The next event, Come To Where I’m From, curated by Paines Plough’s new artistic team James Grieve & George Perrin - founders of the award winning Nabokov Theatre Company – was of a different style but packed no less punch. With 5 young regional playwrights - James Graham, Leah Chillery, Laura Lomas, Mufaro Makubika & Beth Steel - performing and premiering their work this was certainly a night for firsts. For Mufaro it was his first public airing of any of his writing whilst others, most notably Laura Lomas, were Playhouse veterans. All the pieces went down a storm in a packed Playroom which had to have more chairs added to accommodate those eager to hear these new voices.

The final offering in this series was Stasiland adapted by Nick Drake from Anna Funder’s book of the same name. The play looks closely at stories from either side of the wall in the late ‘90s when the Stasi’s brutal tactics and coercive methods were coming to light. It is a compelling if gruelling account and whilst it certainly had great moments of pathos and drama, there is work still to be done.

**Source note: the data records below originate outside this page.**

{"compound": "rhombohedral RhS6Ti3", "space_group": "R-3", "method": "r2SCAN, with independent particles", "film extinction coefficient at 193 nm": 1.78, "n_film(193 nm)": 1.60}
{"compound": "triclinic CrMn3O16P4", "space_group": "P-1", "method": "r2SCAN+U", "max. atomic moment [μ_B]": 3.33, "μ_0M [T]": 0.66, "FM stabilisation energy against the most favourable competing order [meV per magnetic atom]": 1}
{"compound": "hexagonal Ni2SbTe", "space_group": "P-6m2", "method": "r2SCAN+rVV10", "enthalpy of formation [eV atom⁻¹]": -0.2}
{"compound": "scheelite-type rubidium pertechnetate", "space_group": "I41/a", "method": "DFT (r2SCAN)", "G-modulus [GPa]": 10, "Young's modulus [GPa]": 26}
{"compound": "scheelite-type potassium pertechnetate", "method": "DFT (r2SCAN)", "B_0 [GPa]": 25}
{"compound": "orthorhombic RbTbTe3Zn", "space_group": "Cmcm", "method": "r2SCAN+rVV10", "volume per atom [Å^3/atom]": 34}
{"compound": "Sr3Pt3Si", "space_group": "Pmmn", "method": "DFT (r2SCAN)", "G-modulus [GPa]": 18, "Young's modulus [GPa]": 47}
{"compound": "orthorhombic Na2S2Sn", "space_group": "Pbcn", "method": "r2SCAN+rVV10", "calculated electronic band gap [eV]": 2.4}
{"compound": "Zr2SiN", "space_group": "P63/mmc", "method": "linear response in PBEsol", "electron-phonon coupling constant λ": 0.59}
{"compound": "(012)-oriented orthorhombic Ag2BaMg10 surface", "space_group": "Fmmm", "method": "DFT (r2SCAN)", "surface energy γ [J/m^2]": 0.8}
{"compound": "cubic Be4O7Te", "space_group": "F-43m", "method": "hybrid DFT (HSE06)", "calculated E_g^dir [eV]": 3.53}
{"compound": "hexagonal Fe3IrNb2", "space_group": "P63/mmc", "method": "DFT (r2SCAN)", "magnetization M [μ_B/atom]": 0.0}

Simulation summary

According to HSE06 + SOC, Ga for Si in plane 4 (site 4, with 4 Si as neighbours) at a contact of amorphous Ti0.50Si0.50 on Si, sample 9 has a segregation energy ΔE$_{seg}$ vs. bulk of -1.23 eV and an n-SBH change of 0.621 eV.

At the r²SCAN (our DFT code, on a learned potential's structure) level, a Σ5(310) grain boundary in Cu with S in hole 3 shows a specific resistance γ$_{R}$ of 0.8011 fΩ m².

According to r²SCAN (our DFT code, four layers), O* on strained Rh(111) (ε = +0.7%) has an adsorption energy of atomic oxygen at 1/4 monolayer coverage of -2.11 eV and a perpendicular O vibrational frequency at 1/4 ML of 467 cm^-1.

However, to rate the works presented in their current form in terms of stars would be missing the point, these are developing ideas, whilst the plays, playwrights, performers and the relationship established with an audience were a triumph in showing new work and benefitting all involved. The great hope is that a similar summer event will be held next year and, I’m sure, all that attended this look forward to Michael Pinchbeck’s reading of The Ashes in the autumn.